The money comes from oil, gas and mineral royalties, rentals, cattle grazing, timber and brine shrimp harvesting. The figure includes only cash payments and not the overall economic impact of the lands and their resources.The least productive activity is grazing, which accounts for just $650,000. And timber, another traditionally Western activity conducted on public lands, accounts for only about $1.4 million.

"Leasing land for special uses like communication towers is less bothersome and more profitable than grazing cattle," said Utah Trust Lands Administration spokesman Dave Hebertson.

That's not a popular sentiment in rural Utah, say Hebertson and Bureau of Land Management spokesman Glenn Foreman.

Foreman said cattlemen in Utah pay $1.26 per month for one cow and calf to graze on BLM lands. In many areas of the state, however, one cow may need 20 acres or more to sustain it, he said.

Hebertson said that might be a bit conservative.

"The cow might starve in some areas before finding enough food to eat," he said.

"To be fair, however, it should be noted that some of the trust lands that are grazed would not bring in any money at all to the state if it were not for the cattle," Hebertson said. The trust lands, he said, charge $2 per cow and calf per month.

As for the profit from small timber, it's actually an improvement over earlier years when timber harvesting in the state cost the Forest Service more to manage than it earned.

It also should be noted that Utah is not a major timber state, said Forest Service spokesman Bob Swinford.

"Oil and gas profits, by far, drive the money train on public lands," Foreman said.
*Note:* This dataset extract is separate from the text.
[-2.518, 6.294, 0.89], [0.0, 1.259, 0.89], [0.0, 3.777, 0.89], [-2.518, 1.259, 0.89], [-2.518, 3.777, 0.89], [-1.259, 3.777, 1.78], [-1.259, 6.294, 1.78], [-3.777, 3.777, 1.78], [1.259, 3.777, 1.78], [-1.259, 1.259, 1.78], [-1.259, 5.036, 2.67], [-3.777, 2.518, 2.67], [1.259, 2.518, 2.67], [1.259, 5.036, 2.67], [-1.259, 2.518, 2.67], [0.0, 2.518, 3.561], [0.0, 5.036, 3.561], [-2.518, 2.518, 3.561], [-2.518, 5.036, 3.561], [0.0, 0.0, 3.561], [-0.001, 1.258, 4.449], [0.003, 3.777, 4.452], [-2.518, 3.776, 4.448], [-2.523, 1.259, 4.454], [-2.517, 6.295, 4.456], [-3.777, 3.774, 5.33], [-1.265, 6.293, 5.348], [-1.266, 1.257, 5.34], [-1.252, 3.777, 5.338], [1.264, 3.778, 5.346], [-1.26, 2.518, 6.216], [-3.8, 2.527, 6.227], [-3.755, 5.023, 6.223], [-1.25, 5.03, 6.252], [1.246, 5.039, 6.252], [0.028, 2.502, 7.077], [-2.547, 2.531, 7.078], [-2.485, 5.014, 7.134], [-0.037, 0.021, 7.135], [-0.002, 5.034, 7.169], [-2.523, 6.292, 8.022], [0.019, 3.694, 8.04], [-2.543, 1.339, 8.04], [-0.005, 1.312, 8.042], [-2.513, 3.724, 8.038], [1.302, 3.61, 8.882], [-3.775, 3.785, 8.871], [-1.312, 6.453, 8.885], [-1.264, 1.695, 8.91], [-1.257, 3.338, 8.91], [-0.0, 5.038, 10.073], [-3.242, 5.029, 10.653], [-4.303, 2.538, 10.652], [-1.255, 2.52, 11.408], [1.273, 4.366, 12.497], [-1.26, 5.716, 12.499], [-3.77, 3.781, 13.313], [-0.653, 3.789, 14.266], [-1.851, 1.257, 14.266], [-2.511, 6.299, 15.148], [0.005, 1.884, 16.049], [-2.508, 3.161, 16.048], [0.007, 5.041, 16.953], [-4.389, 2.521, 17.858], [-3.149, 5.043, 17.858], [-1.251, 2.524, 18.758], [-1.244, 5.701, 19.64], [1.259, 4.381, 19.64], [-3.769, 3.782, 20.593]]}}], "notes_on_the_results": {"notes": ["the search could add or remove atoms at the chemical potentials given, as if from a reservoir, and the interface energy includes what that gained; had the two crystals been their only source, with pure elements left over, the same cells would give 3.90 J/m², or less if those elements reacted in turn"]}, "run_times": ["structure search with the learned potential PET-MAD, 4 runs (110 to 202 atoms): 755 to 1,375 s each on 16 vCPUs (AMD EPYC).", "r²SCAN relaxation in our DFT code, 2 runs (130 to 202 atoms): 157 to 565 s each on 16 vCPUs (AMD EPYC).", "r²SCAN single point in our DFT code (202 atoms): 770 s on 16 vCPUs (AMD EPYC).", "r²SCAN single point in our DFT code (130 atoms): 155 s on 16 vCPUs (AMD EPYC)."]}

The actual return to Utah from its public lands in 1997 was approximately $83.2 million, but that included a one-time $11 million infusion from previous underpayments.

Trust lands revenue, which is earmarked for Utah's public education institutions, earned $35 million in 1997, but Hebertson said $20 million annually is a more realistic figure.

Foreman said the approximate $44 million BLM paid to Utah from oil, gas, coal, mineral and grazing revenue earned in the state in 1997 is pretty typical. The federal agency owns 42 percent of all Utah lands and gives the state about half of any revenues collected from them.

The Forest Service returned only about $1.3 million to the state in 1997.

Department of Natural Resources Director Kathleen Clarke said she is less concerned about the amount of revenue the state gets from the federal agencies than she is about the lack of control Utah has over the lands within its borders.

Decisions involving such issues as grazing and wilderness, or water and wetlands, affect the livelihoods of rural citizens, Clarke said.

Hebertson believes the state could also make more money off the lands by managing them itself.

"There are reliable studies out there that prove states can more effectively manage their own lands than the federal government can from Washington, D.C.," he said.

State officials, however, admit they may not be getting top dollar for some of the resources they now manage, particularly the resources extracted from the Great Salt Lake.

The lake is managed by the Department of Natural Resources, which is presently trying to increase its revenues.

Art Dufault, spokesman for the Division of Forestry, Fire and State Lands, says efforts to increase the 1955 royalty fee for salt from 10 cents a ton to 50 cents a ton is being fought by Morton Salt.

The company, which extracts 500,000 tons of salt from the lake annually, is suing to keep the 1950s fee intact.

Dufault said the state only earned $177,000 in royalties from the five companies extracting salt from the lake in 1997.

Earnings from magnesium and potassium sulfate extractions during the same period brought in $1.66 million.

Division of Wildlife spokesman Clay Perschon said brine shrimpers pay $10,000 per boat. About 79 permits are issued annually.